## [Work instructions]
Please list every sport that the calligraphy tutorial below mentions by name.

## [Text section]
- - -
Tutorial no. 5—Calligraphy: The Basics of Italic 3

The Basics of Italic: Entry/Exit Strokes

Entry/Exit Strokes. Italic teaching sheet by Paul Shaw (1993).

The previous two posts paved the way to making a “serif-less” Italic with the broad-edged pen. By “serif-less” I meant that the letters were missing entry (entrata) and exit (uscita) strokes. In calligraphy, Italic letters, other than some capitals, do not traditionally have serifs. But entry and exit strokes function in a similar way visually. They are both visual aids and physical/kinetic ones. Entry strokes allow the pen to more easily begin a letter and exit strokes allow the pen to gracefully finish a letter and move on to the next one. In writing, starting and stopping abruptly is as difficult as it is in driving a car or in performing sports activities such as pitching in baseball, hitting a serve in tennis, shooting the ball in basketball and so on. Thus, we can liken entry strokes to the beginning movements of a pitcher preparing to throw the ball (the wind-up) and exit strokes to follow-through of a golf swing. This third page on the Basics of Italic shows which letters have entry and exit strokes and how they fit into the fundamental strokes discussed earlier.
- - -
## [Material supplied]
Calculated properties

Compound  Space group  Case  Method  Result
CaFe4Sb12 skutterudite  -  Si_{Sb} center, 1 in 24  GGA-PBEsol  electronic density of states near the Fermi level (within about 0.4 eV) 0.712 states/eV per atom; spin polarisation near the Fermi level -46.31 %; total magnetic moment per cell 4.777 μ_B; maximum atom-resolved spin moment 0.687 μ_B
tetragonal Sc4CNO2  I4/mmm  (100) slab, 6.7 Å film  GGA-PBEsol  surface energy γ 1.27 J/m^2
First-principles data

compound, functional, remark, thermochemical threshold E_th(0 K) [eV]
gas-phase ion-pair formation e⁻ + GaMe(NiPr2) → GaMe⁺ + NiPr2⁻ + e⁻, ωB97M-V//ωB97X-D3(BJ), not checked against measurements, 8.49
gas-phase dissociative electron attachment e⁻ + ZrEtCl → ZrCl⁻ + C2H5, r2SCAN-D4//ωB97X-D3(BJ), not checked against measurements; a ground state's spin is unsure, 1.88
reaction GaH2(NH2)(g) + e⁻ → GaH(NH2)⁺(g) + H⁻(g) + e⁻, r2SCAN-D4//ωB97X-D3(BJ), not checked against measurements, 9.61
gas-phase dissociative electron attachment e⁻ + Te(SiMe3)Cl → Te(SiMe3) + Cl⁻, r2SCAN-D4//ωB97X-D3(BJ), not checked against measurements, -0.98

First-principles data

* monoclinic InGa5Te6 (space group Cm, monoclinic): LDA (remark: doubtful: it includes the strain energy of another functional's geometry) formation energy per atom -0.29 eV atom⁻¹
First-principles data

Within r²SCAN, a neutral B vacancy in Y5BSe4 in I4/m (40-atom cell) is found to have an average outward breathing displacement of the defect's nearest neighbours of 0.260 Å and a maximum host-atom displacement Δr_max of 0.264 Å.

Within r²SCAN, the point defect Cd_Zn[0] (site 1 of 5) in Zn5Cd2S6Se in R3m, rhombohedral (42-atom cell) is found to have an average outward breathing displacement of the defect's nearest neighbours of 0.156 Å and a maximum host-atom displacement Δr_max of 0.158 Å.

A neutral Ru-on-Al antisite in RuAl12 in Im-3 (26-atom cell) was studied in r²SCAN, where its average outward breathing displacement of the defect's nearest neighbours equals -0.064 Å and its maximum host-atom displacement Δr_max equals 0.233 Å.

Within r²SCAN, the point defect V_Ti[0] (next to 2 C and 4 O) in Ti4CO5 in P-1, triclinic (30-atom cell) is found to have an average outward breathing displacement of the defect's nearest neighbours of 0.119 Å and a maximum host-atom displacement Δr_max of 0.247 Å.

Within r²SCAN, a neutral W vacancy (16-fold site) in V9W4 in R-3m (52-atom cell) is found to have an average outward breathing displacement of the defect's nearest neighbours of -0.001 Å and a maximum host-atom displacement Δr_max of 0.126 Å.

The point defect P_As[0] in Ga3PAsSb in P-4m2, tetragonal (24-atom cell) was studied in r²SCAN, where its average outward breathing displacement of the defect's nearest neighbours equals -0.061 Å and its maximum host-atom displacement Δr_max equals 0.068 Å.

The point defect V_Zn[0] (next to 6 Cu, 2 Pd and 4 Zn) in Zn6Cu5Pd in Cmmm, orthorhombic (36-atom cell) was studied in r²SCAN, where its average outward breathing displacement of the defect's nearest neighbours equals -0.045 Å and its maximum host-atom displacement Δr_max equals 0.069 Å.

Within r²SCAN, the point defect Pt_Al[0] in AlPtY2 in P4/mmm, tetragonal (32-atom cell) is found to have an average outward breathing displacement of the defect's nearest neighbours of 0.000 Å and a maximum host-atom displacement Δr_max of 0.176 Å.

The point defect V_Ta[0] (14-fold site) in WNb3Ta4 in P4/mmm, tetragonal (32-atom cell) was studied in r²SCAN, where its average outward breathing displacement of the defect's nearest neighbours equals -0.025 Å and its maximum host-atom displacement Δr_max equals 0.095 Å.

Within r²SCAN, a neutral Ta vacancy in TaTi5C4Si2 in P-3m1 (48-atom cell) is found to have an average outward breathing displacement of the defect's nearest neighbours of 0.063 Å and a maximum host-atom displacement Δr_max of 0.091 Å.

Within r²SCAN, the point defect V_Pd[0] (13-fold site) in ZnPd2Zr3 in P4mm, tetragonal (24-atom cell) is found to have an average outward breathing displacement of the defect's nearest neighbours of -0.043 Å and a maximum host-atom displacement Δr_max of 0.155 Å.

Within r²SCAN, a neutral S vacancy (site 3 of 3) in TiSn3S7Se in R3m (24-atom cell) is found to have an average outward breathing displacement of the defect's nearest neighbours of 0.067 Å and a maximum host-atom displacement Δr_max of 0.456 Å.

The point defect V_Ga[0] in Al2Ga2P3As in C2, monoclinic (32-atom cell) was studied in GGA-PBEsol, where its average outward breathing displacement of the defect's nearest neighbours equals -0.120 Å and its maximum host-atom displacement Δr_max equals 0.279 Å.

The point defect V_Ga[0] (site 2 of 3) in Al3Ga3N5P in Pm, monoclinic (24-atom cell) was studied in r²SCAN, where its average outward breathing displacement of the defect's nearest neighbours equals -0.104 Å and its maximum host-atom displacement Δr_max equals 0.508 Å.

The point defect V_Co[0] (next to 12 Co) in ZnCo3 in P4/mmm, tetragonal (32-atom cell) was studied in GGA-PBEsol, where its average outward breathing displacement of the defect's nearest neighbours equals -0.045 Å and its maximum host-atom displacement Δr_max equals 0.078 Å.

Within r²SCAN, the point defect V_Sr[0] (20-fold site) in Ga7Ag2Sr3 in C2/m, monoclinic (36-atom cell) is found to have an average outward breathing displacement of the defect's nearest neighbours of -0.093 Å and a maximum host-atom displacement Δr_max of 0.525 Å.

A neutral La vacancy (site 5 of 5) in La12In3Al in P4/mmm (32-atom cell) was studied in r²SCAN, where its average outward breathing displacement of the defect's nearest neighbours equals -0.052 Å and its maximum host-atom displacement Δr_max equals 0.316 Å.

The point defect V_O[0] in RuScBa2O6 in Fm-3m, cubic (30-atom cell) was studied in r²SCAN (remark: not the ground state), where its average outward breathing displacement of the defect's nearest neighbours equals 0.068 Å and its maximum host-atom displacement Δr_max equals 0.139 Å.

A neutral As vacancy (site 2 of 2) in La8As5P in I-4 (28-atom cell) was studied in r²SCAN, where its average outward breathing displacement of the defect's nearest neighbours equals 0.037 Å and its maximum host-atom displacement Δr_max equals 0.091 Å.

A neutral Zr vacancy in ZrRuAl in P31m (27-atom cell) was studied in r²SCAN, where its average outward breathing displacement of the defect's nearest neighbours equals -0.048 Å and its maximum host-atom displacement Δr_max equals 0.245 Å.

Within r²SCAN, the point defect V_Zn[0] (next to 4 Rh and 4 Zn) in Zn5Rh5Sr2 in Pmmm, orthorhombic (24-atom cell) is found to have an average outward breathing displacement of the defect's nearest neighbours of -0.005 Å and a maximum host-atom displacement Δr_max of 0.082 Å.

Within r²SCAN, a neutral Ca vacancy (7-fold site) in Ca4Ga2Al in R-3m (28-atom cell) is found to have an average outward breathing displacement of the defect's nearest neighbours of -0.757 Å and a maximum host-atom displacement Δr_max of 1.408 Å.

The point defect Ti_Sb[0] (next to 2 Pd and 8 Ti) in PdTi10Sb5 in C2, monoclinic (32-atom cell) was studied in r²SCAN, where its average outward breathing displacement of the defect's nearest neighbours equals -0.058 Å and its maximum host-atom displacement Δr_max equals 0.098 Å.

The point defect V_Zn[0] (site 2 of 2) in InZn3Ca4 in I4/mmm, tetragonal (32-atom cell) was studied in r²SCAN, where its average outward breathing displacement of the defect's nearest neighbours equals 0.026 Å and its maximum host-atom displacement Δr_max equals 0.095 Å.

The point defect P_Pd[0] (site 1 of 3) in Pd3MgP in P-1, triclinic (30-atom cell) was studied in r²SCAN, where its average outward breathing displacement of the defect's nearest neighbours equals -0.089 Å and its maximum host-atom displacement Δr_max equals 0.200 Å.

The point defect V_Ga[0] (site 1 of 2) in GaIn2Se2S in P3m1, trigonal (36-atom cell) was studied in r2SCAN+D3(BJ), where its average outward breathing displacement of the defect's nearest neighbours equals -0.555 Å and its maximum host-atom displacement Δr_max equals 1.136 Å.

Within HSE, the point defect V_S[0] (site 1 of 3) in SnLi2GeS4 in Cm, monoclinic (32-atom cell) is found to have an average outward breathing displacement of the defect's nearest neighbours of 0.386 Å and a maximum host-atom displacement Δr_max of 1.320 Å.

The point defect V_Ga[0] (site 1 of 3) in Ga4Pt3RuY2 in P-4m2, tetragonal (30-atom cell) was studied in GGA-PBEsol, where its average outward breathing displacement of the defect's nearest neighbours equals -0.645 Å and its maximum host-atom displacement Δr_max equals 0.660 Å.

A neutral Si-on-Ge antisite (site 3 of 7) in Ge7Si5 in Pm (24-atom cell) was studied in HSE, where its average outward breathing displacement of the defect's nearest neighbours equals -0.032 Å and its maximum host-atom displacement Δr_max equals 0.039 Å.

Within r²SCAN, the point defect Mn_W[0] (site 1 of 2) in WMn3O6 in R-3, rhombohedral (40-atom cell) (remark: not the ground state) is found to have an average outward breathing displacement of the defect's nearest neighbours of 0.022 Å and a maximum host-atom displacement Δr_max of 0.129 Å.

Within r²SCAN, a neutral Ta-on-Ir antisite in TaIr in P4/mmm (32-atom cell) is found to have an average outward breathing displacement of the defect's nearest neighbours of 0.070 Å and a maximum host-atom displacement Δr_max of 0.245 Å.

Within r²SCAN, the point defect P_N[0] (site 3 of 4) in CaP2N4 in Cc, monoclinic (28-atom cell) is found to have an average outward breathing displacement of the defect's nearest neighbours of 0.095 Å and a maximum host-atom displacement Δr_max of 0.582 Å.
- - -
## [Output for this task]
- baseball
- tennis
- basketball
- golf